Reputation: 1212
quick one.
I have XLSX file located on sharepoint drive and cannot open it using openpyxl in python, it works well if it is stored on my local drive.
I tried this.
from openpyxl import load_workbook
wb = load_workbook('https://content.potatocompany.com/workspaces/PotatoTeam/Shared Documents/XYZ errors/XYZ Errors_Confirm.xlsx')
Throws up this exception:
C:\Anaconda\lib\site-packages\openpyxl\reader\excel.py in load_workbook(filename, use_iterators, keep_vba, guess_types, data_only)
123 except (BadZipfile, RuntimeError, IOError, ValueError):
124 e = exc_info()[1]
--> 125 raise InvalidFileException(unicode(e))
126 wb = Workbook(guess_types=guess_types, data_only=data_only)
127
InvalidFileException: [Errno 22] invalid mode ('rb') or filename: 'https://...
Am I missing something? I need to read the content of one of the sheets in python.
EDIT:
Using crussell's advice, I receive 401 UNAUTHORIZED:
import requests
import urllib
from openpyxl import load_workbook
from requests.auth import HTTPBasicAuth
file = "https://content.potatocompany.com/workspaces/PotatoTeam/Shared Documents/XYZ errors/XYZ Errors_Confirm.xlsx"
username = 'PotatoUser'
password = 'PotatoPassword'
resp=requests.get(file, auth=HTTPBasicAuth(username, password))
print(resp.content)
Seems like sharepoint and requests are not compatible, with both Digest Authentication and Basic Authentication http://docs.python-requests.org/en/latest/user/authentication/
Upvotes: 11
Views: 35896
Reputation: 179
Instead of trying to load directly from a web-address, try using urllib.
import urllib
file = "https://content.potatocompany.com/workspaces/PotatoTeam/Shared Documents/XYZ errors/XYZ Errors_Confirm.xlsx"

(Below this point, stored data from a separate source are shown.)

Ga 17.939 6.276 11.734
Ga 9.001 9.346 11.718
Ga 12.59 9.346 11.718
Ga -1.805 9.359 11.732
Ga 1.806 9.359 11.732
Ga 5.408 9.358 11.722
Ga 16.183 9.359 11.723
Ga 10.795 12.446 11.724
Ga -3.599 12.465 11.725
Ga 0 12.47 11.727
Ga 3.6 12.465 11.727
Ga 7.194 12.452 11.724
Ga 14.397 12.452 11.722
Ga 8.985 15.516 11.735
Ga 12.607 15.515 11.732
Ga -5.392 15.572 11.731
Ga -1.796 15.58 11.727
Ga 1.796 15.58 11.728
Ga 5.392 15.572 11.736
Ga -7.165 18.682 11.743
Ga 1.903 3.175 11.789
Ga 19.693 3.174 11.806
Ga 10.796 18.581 11.801
Ga 7.165 18.679 11.75
P 0.003 2.078 12.472
S 3.66 2.08 12.79
S 7.222 2.077 12.801
S 10.794 2.078 12.794
S 14.367 2.077 12.808
S 17.928 2.08 12.792
S -1.832 5.25 12.79
S 1.832 5.245 12.79
S 5.418 5.205 12.804
S 9.002 5.196 12.787
S 12.587 5.197 12.788
S 16.171 5.207 12.811
S -3.611 8.334 12.805
S 0 8.328 12.809
S 3.61 8.332 12.802
S 7.202 8.314 12.787
S 10.795 8.31 12.788
S 14.388 8.315 12.788
S -5.398 11.427 12.793
S -1.799 11.431 12.793
S 1.8 11.431 12.794
S 5.398 11.426 12.794
S 8.995 11.419 12.788
S 12.596 11.42 12.788
S -7.182 14.521 12.804
S -3.595 14.541 12.793
S 0 14.543 12.796
S 3.594 14.54 12.796
S 7.184 14.521 12.806
S 10.796 14.518 12.809
S -8.965 17.603 12.789
S 8.967 17.604 12.792
S -5.383 17.651 12.808
S -1.796 17.657 12.794
S 1.794 17.657 12.795
S 5.382 17.65 12.815

A slab (Ga72PS71, charge -1), relaxed in r2SCAN+rVV10:
144
Lattice="21.4627 0 0 -10.7314 18.5873 0 0 0 21" pbc="T T F"
S 3.563 2.068 8.102
S 7.151 2.065 8.072
S 10.732 2.065 8.066
S 14.313 2.064 8.071
S 17.902 2.067 8.106
S -1.782 5.149 8.106
S 1.783 5.149 8.108
S 5.36 5.159 8.074
S 8.942 5.162 8.064
S 12.523 5.162 8.065
S 16.103 5.16 8.075
S -3.574 8.259 8.071
S 0.001 8.254 8.082
S 3.575 8.259 8.07
S 7.153 8.259 8.064
S 10.732 8.261 8.061
S 14.311 8.26 8.065
S -5.365 11.359 8.065
S -1.788 11.357 8.069
S 1.789 11.357 8.07
S 5.366 11.359 8.064
S 8.944 11.361 8.064
S 12.52 11.361 8.065
S -7.154 14.46 8.07
S -3.578 14.458 8.069
S 0 14.457 8.068
S 3.579 14.458 8.07
S 7.156 14.46 8.071
S 10.732 14.464 8.075
S -8.952 17.567 8.108
S -5.372 17.559 8.084
S -1.789 17.556 8.069
S 1.791 17.556 8.07
S 5.373 17.559 8.084
S 8.952 17.567 8.105
S 0.001 2.066 8.154
Ga 7.149 0.001 9.149
Ga 10.732 0 9.141
Ga 14.315 0.001 9.149
Ga 8.939 3.096 9.14
Ga 12.525 3.095 9.14
Ga 7.147 6.191 9.14
Ga 10.732 6.194 9.135
Ga 14.317 6.191 9.141
Ga -5.36 9.292 9.139
Ga -1.786 9.288 9.148
Ga 1.787 9.288 9.148
Ga 5.362 9.292 9.138
Ga 8.941 9.295 9.135
Ga 12.522 9.295 9.135
Ga -7.153 12.397 9.139
Ga -3.576 12.392 9.14
Ga 0.001 12.39 9.141
Ga 3.578 12.392 9.14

urllib.urlretrieve(file,"test.xlsx")
From further research, requests may be preferred over urllib. Try this:
import requests
from requests.auth import HTTPBasicAuth
file = "https://content.potatocompany.com/workspaces/PotatoTeam/Shared Documents/XYZ errors/XYZ Errors_Confirm.xlsx"
username = 'myUsername'
password = 'myPassword'
resp=requests.get(file, auth=HTTPBasicAuth(username, password))
output = open('test.xlsx', 'wb')
output.write(resp.content)
output.close()
To get requests installed:
pip install requests
Upvotes: 4
Reputation: 29635
If the SP is internal, it might work by removing "https:" in the name you put in the load_workbook()
.
from openpyxl import load_workbook
file = '//content.potatocompany.com/workspaces/PotatoTeam/Shared Documents/XYZ errors/XYZ Errors_Confirm.xlsx'
wb = load_workbook(file)
without authentication if your account at work is directly connected to SP. Otherwise, at my work, we use NTML authentification, that you can do by using HttpNtlmAuth
from the library request_ntml
.
Let me know if it works or if you are still interested by this issue, I could give you example with request_ntml
Upvotes: 0
Reputation: 46759
You probably first need to download it first rather than opening it directly. The following approach should work:
import urllib2
from openpyxl import load_workbook
import StringIO
data = urllib2.urlopen("https://content.potatocompany.com/workspaces/PotatoTeam/Shared Documents/XYZ errors/XYZ Errors_Confirm.xlsx")
xlsx = data.read()
wb = load_workbook(StringIO.StringIO(xlsx))
Python's StringIO
could be used to make the downloaded data appear as a file interface.
Upvotes: 0